Slow training
Hi, I have recently started working with the mlip package. I am currently experiencing slower training times than I believe what is expected and any guidance would be very much appreciated. I have developed a number of different mtp_level potentials and their their training times can be found later in this post. The data set consists of 4000 training structures and 1000 validation structures. The structures have an average atom count between 8 and 9. The convergence tolerance is 0.001 and max_iter is 1000. For installation details I followed the manual and the following steps:
git clone https://gitlab.com/ashapeev/mlip-2.git ./configure make mlp
All trainings were completed using 32 cores cores, with all cores on the same node.
mtp level 10: 5.5 hours
mtp level 12: 7.5 hours
mtp level 14: 16 hours
mtp level 16: 24 hours
mtp level 18: 36 hours
mtp level 20: currently training at 63 hours, predicted > 72 hours
It is my understanding that the parallel version of mlp is installed, unless I am mistaken. I am wondering what adjustments I may need to make to my installation to achieve more efficient training.
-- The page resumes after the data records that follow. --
Relaxed point defects in BiInO3 (Pna21)

Each is one defect in a periodic cell, named by the atoms that it adds and removes. Nearby atoms may have rearranged, and its site needn't be the most stable one. Unless it was free, the lattice is the bulk crystal's, which may come from another functional.

In in place of one O atom (Bi16In17O47, charge -2, atomic moments summing to 0.8 μB), loosely relaxed in r2SCAN:
80
Lattice="0 -11.2503 0 5.9649 -5.6251 8.4347 -5.9649 -5.6251 8.4347" pbc="T T T"
O 0.908 -4.756 1.94
In -0.022 -2.808 1.86
In -0.001 -8.072 2.006
In 0.678 -10.511 2.411
O -2.675 -6.336 3.885
O 0.139 -13.701 3.953
O -2.629 -11.879 4.026
O 0.406 -7.465 4.061
Bi 2.676 -8.402 4.201
Bi 2.555 -2.808 4.175
Bi -0.334 -5.435 4.301
Bi -0.302 -11.448 4.684
O 1.382 -9.985 5.444
O -1.662 -9.572 5.533
O 1.21 -4.507 5.598
O -1.837 -3.874 5.582
In -3.008 -5.668 6.029
O 1.895 -13.075 6.091
In 3.03 -11.238 6.12
In 0.074 -8.338 6.127
In 3.016 -5.596 6.07
In -0.058 -14.044 6.219
O -4.02 -13.201 6.212
In -2.989 -11.277 6.182
O -3.939 -7.595 6.176
O 2.091 -7.492 6.245
O -0.989 -6.467 6.209
O -1.467 -12.556 7.071
O -3.313 -16.369 8.042
O 5.604 -14.791 7.952
O 2.783 -16.26 8.133
O 2.719 -10.654 8.14
O -3.315 -10.461 8.136
O 5.622 -9.034 8.082
O -0.271 -14.795 8.199
O -0.147 -9.009 8.154
Bi -5.582 -5.66 8.16
Bi -2.665 -14.078 8.3
Bi -5.603 -11.164 8.347
Bi 3.379 -14.115 8.405
Bi -2.592 -8.388 8.367
Bi 0.474 -5.638 8.441
Bi 0.339 -11.263 8.502
Bi 3.306 -8.439 8.455
O -4.171 -12.788 9.454
O 4.713 -12.302 9.54
O 1.699 -12.919 9.58
O -4.174 -7.526 9.593
O 4.679 -6.8 9.567
O -1.128 -6.686 9.667
O 1.808 -7.312 9.752
O -1.106 -12.211 9.929
In -2.834 -16.928 10.298
In 0.01 -14.093 10.299
In 2.986 -11.273 10.307
In -2.992 -11.18 10.267
In 0.031 -8.42 10.307
In 3.076 -16.869 10.383
O 1.041 -15.996 10.402
O 3.776 -14.858 10.379
O 1.023 -10.323 10.431
O 3.941 -9.365 10.393
O -1.964 -9.293 10.355
O -1.938 -14.941 10.486
O 0.329 -19.054 12.346
O 0.376 -13.44 12.332
O -2.73 -11.761 12.308
O -2.54 -17.652 12.415
Bi -0.388 -11.314 12.461
Bi -0.337 -16.885 12.644
Bi 2.629 -19.69 12.673
Bi 2.673 -14.118 12.661
O 1.239 -10.164 13.748
O -1.686 -15.21 13.796
O -1.822 -9.498 13.79
O 1.262 -15.79 13.906
In -0.049 -19.723 14.436
In 0.008 -14.064 14.497
O -0.997 -12.18 14.464
O -0.936 -17.758 14.624

In in place of one Bi atom (Bi15In17O48, charge -2), loosely relaxed in r2SCAN:
80
Lattice="0 -11.2503 0 5.9649 -5.6251 8.4347 -5.9649 -5.6251 8.4347" pbc="T T T"
In 0.031 -8.492 1.847
In 0.008 -2.764 1.835
O 0.965 -4.732 1.938
O 1.04 -10.286 2.259
O 0.257 -13.426 3.91
O -2.722 -11.85 3.917
O 0.271 -7.788 3.908
O -2.719 -6.263 3.917
Bi 2.59 -13.968 4.085
Bi -0.333 -11.221 4.188
Bi 2.584 -8.449 4.209
Bi -0.402 -5.64 4.221
O -1.737 -9.546 5.407
O 1.186 -4.526 5.415
O -1.77 -3.923 5.45
O 1.22 -10.133 5.469
In 0.008 -14.055 6.069
O 1.998 -13.141 6.114
In -2.972 -11.23 6.101
In 2.984 -11.249 6.105
In -0.025 -8.424 6.104
O -3.925 -7.568 6.117
In -3.054 -5.621 6.147
In 2.941 -5.589 6.053
O -3.963 -13.151 6.161
O -0.988 -12.155 6.183
O 1.972 -7.513 6.152
O -1.013 -6.527 6.155
O 2.659 -16.243 8.104
O 5.622 -14.66 8.108
O -0.237 -14.65 8.127
O 2.713 -10.651 8.136
O -3.261 -10.615 8.146
O -0.311 -9.053 8.135
O 5.685 -9.097 8.138
O -3.035 -16.201 8.16
In -5.735 -5.653 8.278
Bi 0.332 -16.839 8.438
Bi -2.553 -14.081 8.407
Bi 3.37 -14.093 8.418
Bi -5.598 -11.265 8.447
Bi 0.377 -11.227 8.443
Bi -2.621 -8.439 8.55
Bi 3.36 -8.435 8.455
O -4.217 -12.968 9.612
O 1.728 -7.313 9.614
O 4.636 -6.805 9.629
O 1.747 -12.938 9.656
O 4.74 -12.384 9.654
O -1.192 -12.332 9.673
O -1.236 -6.739 9.685
O -3.995 -7.548 10.081
In 2.981 -16.884 10.304
In -3.054 -16.835 10.281
In 0.019 -14.042 10.328
In -2.992 -11.286 10.297
In 2.997 -11.27 10.312
In 0.028 -8.419 10.326
O 0.977 -15.968 10.37
O 3.959 -14.978 10.352
O -1.977 -14.929 10.393
O 1.015 -10.316 10.364
O -1.918 -9.421 10.402
O 3.968 -9.364 10.376
O 0.299 -19.033 12.35
O -2.734 -11.897 12.312
O -2.673 -17.472 12.352
O 0.292 -13.443 12.36
Bi 2.612 -14.054 12.637
Bi -0.417 -11.252 12.617
Bi 2.624 -19.664 12.669
Bi -0.37 -16.867 12.669
O 1.244 -10.112 13.776
O -1.734 -9.571 13.785
O 1.234 -15.757 13.891
O -1.738 -15.179 13.879
In -0.012 -19.717 14.523
O -1.053 -12.171 14.514
O -0.974 -17.788 14.586
In 0.011 -14.03 14.563

In in place of one Bi atom (Bi15In17O48, charge -1, atomic moments summing to 0.8 μB), loosely relaxed in r2SCAN:
80
Lattice="0 -11.2503 0 5.9649 -5.6251 8.4347 -5.9649 -5.6251 8.4347" pbc="T T T"
In 0.028 -8.461 1.882
O 0.978 -4.731 1.939
In 0.014 -2.792 1.856
O 0.982 -10.346 2.092
O 0.27 -13.431 3.905
O -2.696 -11.856 3.908
O 0.28 -7.791 3.926
O -2.704 -6.263 3.914
Bi 2.608 -14.038 4.206
Bi -0.352 -11.25 4.206
Bi 2.611 -8.424 4.225
Bi -0.394 -5.637 4.232
O 1.244 -10.125 5.43
O -1.739 -9.544 5.417
O 1.225 -4.508 5.428
O -1.766 -3.933 5.445
In -0.013 -14.064 6.09
O 1.995 -13.145 6.138
In -2.972 -11.235 6.094
In 2.987 -11.24 6.099
In -0.008 -8.437 6.104
O -3.938 -7.554 6.143
In -3.037 -5.616 6.132
In 2.98 -5.607 6.091
O -3.962 -13.149 6.154
O -0.978 -12.153 6.167
O 1.999 -7.515 6.156
O -1 -6.526 6.169
O 2.684 -16.24 8.129
O -0.273 -14.692 8.127
O 5.668 -14.692 8.135
O -3.267 -10.614 8.133
O 2.707 -10.646 8.135
O -0.26 -9.065 8.134
O 5.667 -9.114 8.132
O -3.314 -16.212 8.155
Bi 0.365 -16.853 8.443
Bi -2.613 -14.085 8.43
Bi 3.379 -14.082 8.439
Bi -5.597 -11.256 8.441
Bi 0.38 -11.231 8.438
Bi 3.36 -8.447 8.449
In -5.638 -16.832 8.498
Bi -2.623 -8.433 8.459
O 1.747 -7.322 9.642
O 4.709 -6.771 9.595
O -1.25 -6.729 9.641
O -4.199 -12.969 9.651
O 1.75 -12.95 9.651
O 4.74 -12.378 9.651
O -1.219 -12.349 9.652
O -4.17 -7.381 9.704
In -3.024 -16.87 10.315
In 3 -16.89 10.304
In 0.007 -14.05 10.311
In -2.975 -11.258 10.305
In 2.992 -11.268 10.313
In 0.005 -8.42 10.31
O 0.98 -15.969 10.377
O -1.993 -14.966 10.37
O 3.964 -14.971 10.375
O 0.989 -10.335 10.377
O -1.984 -9.351 10.379
O 3.963 -9.353 10.377
O 0.292 -19.048 12.345
O 0.285 -13.432 12.349
O -2.703 -11.877 12.338
O -2.683 -17.507 12.353
Bi 2.617 -14.058 12.644
Bi -0.383 -11.269 12.63
Bi 2.615 -19.674 12.656
Bi -0.361 -16.882 12.663
O 1.255 -10.106 13.779
O -1.752 -9.543 13.841
O 1.237 -15.758 13.874
O -1.741 -15.169 13.867
In 0.001 -19.719 14.545
O -0.975 -17.788 14.592
In 0.007 -14.043 14.558
O -0.984 -12.141 14.562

If I am using the wrong installation instructions I apologize and hope to be informed of the best install protocols.
Additionally, for the trainings that have completed, the f-value is only reaching around 35. Is this most likely due to a lack of training structures? The f-value even for the most complex mtp I have trained thus far, level 18, has a f-value of 28.
Apologies for the long post, I look forward to any and all suggestions!
Michael